For the case where β is 0, the above equations simplify to

$K_a = \tan ^2 \left( 45 - \frac{\phi}{2} \right) \$
$K_p = \tan ^2 \left( 45 + \frac{\phi}{2} \right) \$

## Rankine theory

Rankine's Theory assumes that failure will occur when the maximum principal stress at any point reaches a value equal to the tensile stress in a simple tension specimen at failure. This theory does not take into account the effect of the other two principal stresses. Rankine's theory is satisfactory for brittle materials, and not applicable to ductile materials. This theory is also called the Maximum Stress Theory.

The Rankine theory assumes a frictionless soil-wall interface and a vertical wall (no wall slope).

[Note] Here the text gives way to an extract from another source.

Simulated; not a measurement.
{"material": "amorphous Al₃₅Ti₃₅La₃₀ oxide", "family": "amorphous high-κ oxides", "design": {"base": "La", "second": "Al", "second_percent": 35, "third": "Ti", "third_percent": 35, "fourth": null, "fourth_percent": 0, "nitrogen": 0}, "nominal_atomic_percent": {"Al": 13.08, "La": 11.21, "O": 62.62, "Ti": 13.08}, "method": "One cell of this glass, which learned potentials quenched from the melt and DFT then relaxed. One cell's values scatter about the glass's. Springs kept the hot anions from pairing. So fast a quench leaves more disorder than a real glass has, and the composition may really crystallise or unmix. VASP then calculated the cells in r²SCAN+rVV10 at one k-point, without spin. A cell counts as relaxed if no force is over 0.15 eV/Å. A learned potential proposes how the ions follow a strain or a field, and directions in which it slides are pinned. That can leave one cell's modulus a fifth too high. The moduli are Voigt's averages, an upper bound. Neighbours are counted within 1.32 times the cation's usual distance to its three nearest anions, and their means are over the cations. The mean bond length averages each kind of bond's median. The formation energy is from the elements' crystals and molecules, whose runs had their own cutoff and k-meshes, with no correction. The electrons' responses are plain r²SCAN's. The spectrum is of independent electrons on a finer mesh, with the empty bands raised by HSE06's shift. Tauc's line is fitted where α is 30,000 to 200,000 per cm, and no gap is given where it ends well below the cells' lowest transitions. The index is at 633 nm, from ε∞ in a finite field, with that spectrum's dispersion.", "check_against_measurements": {"summary": "Against measurements on dense films and bulk glasses of oxides and oxynitrides, this method's mean error, and its root-mean-square error in a change, were: density 1% low and 5% (45 cases); Young's modulus 18% low and 21% (29 cases); index 1% high and 3% (34 cases); dielectric constant κ 3% low and 37% (76 cases); Tauc gap 13% low and 23% (31 cases, and 1 with no value). Over amorphous materials of all sorts, they were 1% high and 2% for 50 bond lengths, and 1% high and 13% for 53 coordination numbers. No formation energy or thermal conductivity was compared.", "properties": {"density": {"bar": "met", "least_change_taken_as_resolved": "12%"}, "Young's modulus": {"bar": "missed, with an error in a change of 21% (23% among films), against a bar of 11% and 64% for predicting no change", "least_change_taken_as_resolved": "26%"}, "refractive index": {"bar": "missed, with an error in a change of 4.1% among films, against a bar of 3.5% and 19% for predicting no change", "least_change_taken_as_resolved": "7%"}, "dielectric constant κ": {"bar": "missed, with an error in a change of 37% (45% among films), against a bar of 15% and 90% for predicting no change", "least_change_taken_as_resolved": "57%"}, "Tauc gap": {"bar": "missed, with an error in a change of 23%, against a bar of 9% and 39% for predicting no change", "least_change_taken_as_resolved": "26%"}, "mean bond length": {"bar": "missed, with an error in a change of 2.7% among films, against a bar of 2% and 22% for predicting no change", "least_change_taken_as_resolved": "4%"}, "mean coordination number": {"bar": "missed, with an error in a change of 13% (15% among films), against a bar of 10% and 69% for predicting no change", "least_change_taken_as_resolved": "17%"}}}, "known_limit": "In the comparison with measurements, five of nine films with much La or Zr had a calculated κ of 1.6 to 1.8 times the measured one, though two of LaLuO₃ had a third too little. So a rise in κ that comes from adding either may not be real.", "atoms_in_the_cell": {"Al": 13, "La": 11, "O": 62, "Ti": 13}, "density_g_per_cm3": 4.547, "youngs_modulus_gpa": 96.768, "mean_coordination": 5.459, "mean_bond_length_angstrom": 2.103, "formation_energy_ev_per_atom": -3.448, "bulk_modulus_gpa": 79.281, "shear_modulus_gpa": 37.317, "failures": [], "structure_from_the_learned_potential": {"cubic_cell_side_angstrom": 10.814, "positions_angstrom": {"Al": [[0.873, 6.968, 9.322], [0.519, 4.117, 0.511], [8.678, 10.227, 4.338], [4.621, 0.881, 9.494], [6.777, 9.49, 2.354], [10.338, 6.605, 0.926], [7.434, 5.29, 6.665], [7.486, 7.513, 0.584], [6.552, 9.554, 9.286], [6.149, 3.045, 8.224], [3.874, 10.28, 3.157], [1.956, 5.497, 2.833], [9.461, 8.982, 9.427]], "La": [[2.573, 7.193, 6.072], [3.635, 7.757, 0.596], [5.7, 1.897, 3.945], [8.586, 1.349, 10.479], [2.823, 4.266, 8.727], [2.929, 0.382, 6.298], [0.573, 1.834, 3.001], [5.575, 4.908, 1.662], [8.855, 6.739, 4.046], [5.933, 8.606, 5.619], [1.533, 10.51, 9.577]], "O": [[8.975, 4.862, 5.955], [8.69, 10.533, 8.653], [6.139, 8.07, 1.537], [6.596, 9.619, 7.536], [9.385, 1.055, 4.089], [7.494, 8.826, 3.854], [8.292, 10.317, 1.847], [10.783, 8.639, 8.223], [0.726, 0.043, 7.28], [7.37, 3.012, 4.912], [2.157, 2.361, 7.623], [10.214, 2.767, 1.017], [3.874, 2.316, 5.382], [1.998, 3.084, 0.807], [6.813, 6.308, 5.387], [5.987, 4.325, 7.017], [2.063, 8.183, 9.833], [6.185, 0.268, 10.038], [2.051, 4.0, 3.779], [7.845, 8.632, 10.087], [10.768, 1.839, 9.167], [1.2, 5.354, 10.218], [10.486, 7.178, 6.016], [2.877, 8.998, 2.572], [7.169, 0.162, 5.217], [1.51, 6.885, 3.877], [0.566, 10.441, 2.22], [0.558, 7.952, 1.632], [4.699, 2.632, 9.121], [1.417, 9.211, 5.251], [5.208, 4.325, 3.93], [1.196, 1.821, 5.251], [4.875, 2.736, 1.633], [5.331, 8.279, 9.651], [6.65, 1.539, 7.552], [3.664, 10.685, 8.404], [3.366, 5.863, 1.858], [5.471, 10.6, 2.544], [1.368, 6.201, 7.799], [9.791, 3.622, 3.605], [10.197, 10.043, 10.689], [7.519, 3.513, 9.321], [4.773, 6.99, 7.281], [4.223, 9.965, 4.838], [3.044, 1.03, 2.876], [0.613, 3.949, 6.464], [9.305, 1.84, 6.738], [3.427, 0.679, 0.023], [9.413, 5.018, 0.359], [10.117, 7.31, 10.102], [7.57, 2.8, 1.531], [10.034, 8.981, 3.678], [7.791, 5.324, 2.561], [6.985, 6.021, 10.654], [7.438, 6.199, 8.192], [3.294, 4.857, 6.248], [9.128, 9.727, 6.039], [4.423, 5.717, 9.839], [8.938, 7.562, 1.604], [4.342, 6.831, 4.663], [9.797, 5.034, 8.499], [0.433, 5.318, 1.907]], "Ti": [[10.541, 5.424, 6.925], [2.33, 3.325, 5.448], [3.346, 1.961, 1.302], [8.325, 5.112, 9.597], [1.179, 8.628, 3.307], [5.588, 6.673, 8.851], [7.778, 0.288, 7.036], [9.969, 9.456, 1.652], [10.72, 9.083, 6.442], [0.29, 1.896, 7.425], [5.009, 5.319, 5.361], [8.843, 3.9, 1.99], [9.03, 2.693, 5.063]]}}, "structure_relaxed_by_dft": {"cubic_cell_side_angstrom": 10.846, "positions_angstrom": {"Al": [[0.979, 6.934, 9.467], [0.521, 4.104, 0.499], [8.697, 10.24, 4.377], [4.611, 0.886, 9.523], [6.794, 9.477, 2.379], [10.364, 6.608, 0.948], [7.528, 5.259, 6.679], [7.523, 7.443, 0.584], [6.704, 9.598, 9.274], [6.206, 3.025, 8.256], [3.858, 10.303, 3.209], [2.019, 5.522, 2.773], [9.487, 8.957, 9.487]], "La": [[2.494, 7.04, 5.988], [3.79, 7.83, 0.618], [5.633, 1.894, 4.038], [8.531, 1.28, 10.62], [2.949, 4.367, 8.744], [2.805, 0.473, 6.276], [0.563, 1.861, 2.983], [5.624, 4.856, 1.627], [8.885, 6.731, 4.049], [5.874, 8.593, 5.607], [1.506, 10.492, 9.673]], "O": [[9.068, 4.808, 5.977], [8.534, 10.474, 8.754], [6.192, 8.045, 1.542], [6.567, 9.616, 7.507], [9.411, 1.032, 4.095], [7.518, 8.83, 3.891], [8.278, 10.322, 1.838], [10.814, 8.787, 8.294], [0.71, 0.106, 7.319], [7.418, 2.957, 4.881], [1.742, 2.765, 7.589], [10.217, 2.762, 1.034], [3.761, 2.353, 5.421], [1.957, 3.01, 0.839], [6.903, 6.304, 5.415], [6.094, 4.29, 7.03], [2.093, 8.206, 9.977], [6.165, 0.237, 10.049], [2.201, 3.98, 3.631], [7.886, 8.538, 10.108], [10.699, 1.622, 9.361], [1.298, 5.294, 10.242], [10.342, 7.299, 6.122], [2.875, 9.025, 2.599], [7.169, 0.142, 5.216], [1.515, 6.91, 3.814], [0.553, 10.467, 2.241], [0.513, 7.984, 1.665], [4.722, 2.647, 9.15], [1.404, 9.211, 5.314], [5.282, 4.329, 3.956], [0.991, 2.098, 5.28], [4.861, 2.699, 1.686], [5.419, 8.325, 9.651], [6.591, 1.515, 7.522], [3.542, 0.046, 8.393], [3.449, 5.916, 1.837], [5.464, 10.561, 2.594], [1.357, 6.302, 7.888], [9.792, 3.627, 3.583], [10.184, 10.009, 10.759], [7.584, 3.444, 9.349], [4.88, 6.941, 7.329], [4.184, 10.078, 4.911], [3.019, 1.011, 2.924], [0.914, 4.893, 5.79], [9.268, 1.878, 6.81], [3.452, 0.639, 0.052], [9.51, 5.007, 0.343], [10.21, 7.272, 10.119], [7.552, 2.815, 1.532], [10.042, 9.016, 3.719], [7.825, 5.346, 2.521], [7.069, 5.959, 10.649], [7.591, 6.153, 8.207], [3.452, 4.841, 6.294], [9.176, 9.877, 6.097], [4.516, 5.779, 9.918], [8.966, 7.557, 1.609], [4.394, 6.843, 4.696], [9.927, 4.79, 8.471], [0.485, 5.337, 1.874]], "Ti": [[10.59, 5.583, 6.89], [2.254, 3.48, 5.383], [3.335, 1.923, 1.337], [8.471, 5.033, 9.557], [1.166, 8.666, 3.313], [5.713, 6.697, 8.906], [7.715, 0.248, 7.028], [9.982, 9.463, 1.687], [10.745, 9.165, 6.511], [0.111, 1.834, 7.625], [5.094, 5.324, 5.396], [8.853, 3.896, 1.977], [9.078, 2.66, 5.052]]}}, "run_times": ["melt and quench on the learned potential PET-MAD-S 1.6 (with VASP's single points, to correct its pressure), 6 runs (99 atoms): 6,549 to 7,319 s each on 4 vCPUs (AMD EPYC).", "r²SCAN+rVV10 relaxation in VASP, 6 runs (99 atoms): 606 to 2,196 s each on 16 vCPUs (AMD EPYC, Intel Xeon).", "r²SCAN response to a field in VASP, 4 runs (99 atoms): 2,703 to 3,509 s each on 16 vCPUs (AMD EPYC, Intel Xeon).", "r²SCAN+rVV10 force constants in VASP, 4 runs (99 atoms): 586 to 1,634 s each on 16 vCPUs (AMD EPYC, Intel Xeon).", "r²SCAN+rVV10 elastic constants in VASP, 6 runs (99 atoms): 1,277 to 1,969 s each on 16 vCPUs (AMD EPYC, Intel Xeon).", "HSE06 levels in VASP, 4 runs (99 atoms): 256 to 488 s each on 16 vCPUs (AMD EPYC, Intel Xeon).", "r²SCAN optical spectrum in VASP, 4 runs (99 atoms): 947 to 1,177 s each on 16 vCPUs (AMD EPYC, Intel Xeon).", "r²SCAN response to a field in VASP (again, by damped steps, as the Born charges had missed their sum rule) (99 atoms): 2,221 s on 16 vCPUs (Intel Xeon)."]}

## Active and passive soil pressures

This theory, which considers the soil to be in a state of plastic equilibrium, makes the assumptions that the soil is homogeneous, isotropic and has internal friction. The pressure exerted by soil against the wall is referred to as active pressure. The resistance offered by the soil to an object pushing against it is referred to as "passive pressure". Rankine's theory is applicable to incompressible soils. The equation for cohesionless active earth pressure is expressed as:

$P_a = K_a w h$

where:

$K_a = \frac{\cos \beta - \left(\cos ^2 \beta - \cos ^2 \phi \right)^{1/2}}{\cos \beta + \left(\cos ^2 \beta - \cos ^2 \phi \right)^{1/2}}$

and:

Ka = Coefficient of active pressure
w = weight density of soil
h = depth of the section (below top soil) where the pressure is being evaluated.
β = angle that the top surface of soil makes with the horizontal.
ø = angle of internal friction of soil.

The expression for passive pressure is:

$P_p = K_p w h$

where:

$K_p = \frac{1}{K_a}$